**Work required**
Count every line below that holds the word "code", and give the number with no other words.

Extracted records:
===============

Zr5BN4 (I4/m)

This crystal was built from Hf5BN4 (I4/m) by replacing Hf by Zr.

Method
Structure relaxed by r2SCAN in the program VASP. Relaxed separately: PBEsol (VASP) and the machine-learned potential PET-MAD-S 1.6.

Computing times, on virtual CPUs of a shared Intel Xeon server
Method | k-points | One run
r2SCAN (VASP) | 8×8×8 | not given
r2SCAN (GPAW) | 8×8×8 | 8.3 min on 8 CPUs
PBEsol (VASP) | 8×8×8 | not given
SCAN (VASP) | 8×8×8 | not given
SCAN+rVV10 (VASP) | 8×8×8 | not given
PET-MAD-S 1.6 | n/a | under 1 s on 1 CPU
One run is the wall time to compute the 10-atom cell from scratch, at fixed geometry with those k-points, plus any analysis of its bands, orbitals and charges, which differs between methods.

The density of states is a broadened average over interpolated bands, and can be 20% or more from the value at the Fermi level itself.

Structure
The crystal is tetragonal (I4/m). Its primitive cell in extended XYZ format, in Å:
10
Lattice="-3.6806 3.6806 2.3162 3.6806 -3.6806 2.3162 3.6806 3.6806 -2.3162" pbc="T T T"
B 0 0 2.316
N 5.142 0.754 0
N -1.461 2.927 2.316
N 0.754 2.219 0
N 2.927 1.461 2.316
Zr 0 0 0
Zr 2.951 1.464 0
Zr 0.73 2.217 2.316
Zr 1.464 4.41 0
Zr 2.217 -0.73 2.316

Properties
Method | Formation energy (eV/atom) | Volume per atom (Å³) | Bulk modulus (GPa) | Density of states within 0.4 eV of E_F (states/eV per atom)
r2SCAN | −1.763 | 12.55 | n/a | 0.27
PBEsol | −1.718 | 12.26 | n/a | 0.28
PET-MAD-S 1.6 | −1.754 | 12.62 | 221 | n/a

It has no band gap in r2SCAN, and the states at the Fermi level are mainly Zr d.

Stability
At 0 K, PET-MAD-S 1.6 finds no imaginary vibration in a supercell of 80 atoms.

Computed properties of Hg4Se3Te (Amm2)

Hg4Se3Te was modelled from Cd4S3Te (Amm2; itself made from CdS by substitution) by replacing Cd by Hg, then replacing S by Se.

The geometry is from r2SCAN (our DFT code, 500 eV cutoff) under symmetry constraints. Values from the hybrid HSE06 (our DFT code), PBEsol (our DFT code) and the machine-learned potential SevenNet-l3i5+D3(BJ) follow a separate relaxation.

Computing times, on virtual CPUs of a shared AMD EPYC server
Method | k-points | One run
r2SCAN (our DFT code) | 6×4×4 | 95 s on 1 CPU
r2SCAN (VASP) | 6×4×4 | not given
PBEsol (our DFT code) | 6×4×4 | 50 s on 1 CPU
r2SCAN+D3(BJ)-ATM (our DFT code) | 6×4×4 | 55 s on 1 CPU
HSE06 (our DFT code) | 4×2×2 | 1.7 min on 1 CPU
HSE12s (our DFT code) | 4×2×2 | 1.8 min on 1 CPU
SevenNet-l3i5+D3(BJ) | n/a | under 1 s on 1 CPU
One run is the wall time to compute the 8-atom cell from scratch, at fixed geometry with those k-points, plus any analysis of its bands, orbitals and charges, which differs between methods. Semilocal runs correct the energies, forces and stresses of HSE06 (our DFT code) and HSE12s (our DFT code) for a coarse k-mesh, and a single run's time leaves them out.

Property | Method and value
Formation energy (eV/atom) | r2SCAN gives −0.230, HSE06 gives −0.295, PBEsol gives −0.183, SevenNet-l3i5+D3(BJ) gives −0.150
Volume per atom (Å³) | r2SCAN gives 31.01, HSE06 gives 30.94, PBEsol gives 30.23, SevenNet-l3i5+D3(BJ) gives 31.06
Bulk modulus (GPa) | PBEsol gives 48
Shear modulus (GPa) | PBEsol gives 14
Debye temperature from elasticity (K) | PBEsol gives 141

It has no band gap in r2SCAN. It has none in HSE06 or HSE12s either. BEEF-vdW in the program VASP disagrees on the volume per atom, giving 33.52 Å³.

At 0 K, r2SCAN finds no imaginary vibration at the zone centre, though BEEF-vdW in the program VASP finds a vibration that is very soft or unstable.

Orthorhombic, Amm2 (No. 38), with a = 4.443 Å, b = 8.891 Å, c = 12.563 Å
Se 4d (0, 0.252, 0.3751), 2b (1/2, 0, 0.1252)
Hg 2a (0, 0, 0.0018), 2a (0, 0, 0.4901), 4e (1/2, 0.242, 0.2537)
Te 2b (1/2, 0, 0.6253)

Crystal record: Ag2CuIn (I4/mmm)

This crystal was derived from Pd2CuIn (I4/mmm) by replacing Pd by Ag.

The geometry is from r2SCAN (500 eV cutoff) under symmetry constraints. Values from the hybrid HSE06 follow a separate relaxation.

Computing times, on virtual CPUs of a shared AMD EPYC server
Method | k-points | One run
r2SCAN | 12×12×12 | 69 s on 1 CPU
r2SCAN+rVV10 | 12×12×12 | 92 s on 1 CPU
HSE06 | 10×10×10 | 37 s on 8 CPUs
One run is the wall time to compute the 4-atom cell from scratch, at fixed geometry with those k-points, plus any analysis of its bands, orbitals and charges, which differs between methods.

The plasma energy is the unscreened one, from the bands' slopes on the Fermi surface, which was sampled on a fine grid of its own, and not on the k-mesh. It is not the plasmon's energy, which is shifted by transitions between bands. Among metals that have been measured, Drude fits to optical data mostly come within 10% of such values for simple and noble metals. They are up to about 40% lower for transition metals and their compounds, and lower still for strongly correlated ones. The mean over directions is a root mean square. The product ρλ of resistivity and mean free path follows from the Fermi surface alone, which was sampled on a fine grid of its own, and not on the k-mesh. It assumes one mean free path λ for all electrons, and gives neither ρ nor λ by itself. The smaller it is, the less resistivity a thin film's or wire's surfaces add. As a guide to real films it is rough: among metals that have been measured, fits to resistivity against thickness match it for some, and are larger for most, at times tenfold. The mean over directions is a harmonic one. HSE06 tends to make a metal's bands too wide and its moments too large, so a GGA is often nearer to measurement.

The crystal is tetragonal (I4/mmm). Its primitive cell in POSCAR format:
Ag2CuIn
1.0
-2.0167 2.0167 4.1506
2.0167 -2.0167 4.1506
2.0167 2.0167 -4.1506
Cu Ag In
1 2 1
Direct
0 0 0
0.75 0.25 0.5
0.25 0.75 0.5
0.5 0.5 0

Method | Formation energy (eV/atom) | Volume per atom (Å³) | Drude plasma energy (mean over directions), in eV | Resistivity times mean free path, ρλ (mean over directions), in 10⁻¹⁶ Ω m²
r2SCAN | 0.028 | 16.88 | 8.70 | 8.79
HSE06 | −0.027 | 17.28 | n/a | n/a

It has no band gap in r2SCAN. It has none in HSE06 either.

At 0 K, r2SCAN finds no imaginary vibration at the zone centre, though PBEsol in a DFT program finds almost no stiffness against one strain. In r2SCAN it is unstable against its elements.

Computed properties of La2BiTe (R-3m)

The starting structure is a calculated one from the Alexandria database (agm001949060).

We optimised the atoms and lattice with plane-wave r2SCAN in our DFT code, keeping the symmetry. We then ran the hybrid HSE06 (our DFT code) on the result. For comparison we relaxed it with PBEsol (our DFT code) and the machine-learned potential MACE-MPA-0.

Computing times, on virtual CPUs of a shared AMD EPYC server
Method | k-points | One run
r2SCAN (our DFT code) | 9×9×9 | 58 s on 1 CPU
r2SCAN (VASP) | 9×9×9 | not given
PBEsol (our DFT code) | 9×9×9 | 37 s on 1 CPU
MVS (VASP) | 9×9×9 | not given
r2SCAN+D4 (our DFT code) | 9×9×9 | 50 s on 1 CPU
HSE06 (our DFT code) | 9×9×9 | 2.2 min on 8 CPUs
MACE-MPA-0 | n/a | under 1 s on 1 CPU
One run is the wall time to compute the 4-atom cell from scratch, at fixed geometry with those k-points, plus any analysis of its bands, orbitals and charges, which differs between methods.

The Fermi velocity is from interpolated bands, which at times puts it 10 to 20% too low. HSE06 tends to make a metal's bands too wide and its moments too large, so a GGA is often nearer to measurement. The density of states is a broadened average over interpolated bands, and can be 20% or more from the value at the Fermi level itself.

===============

**Answer below**
12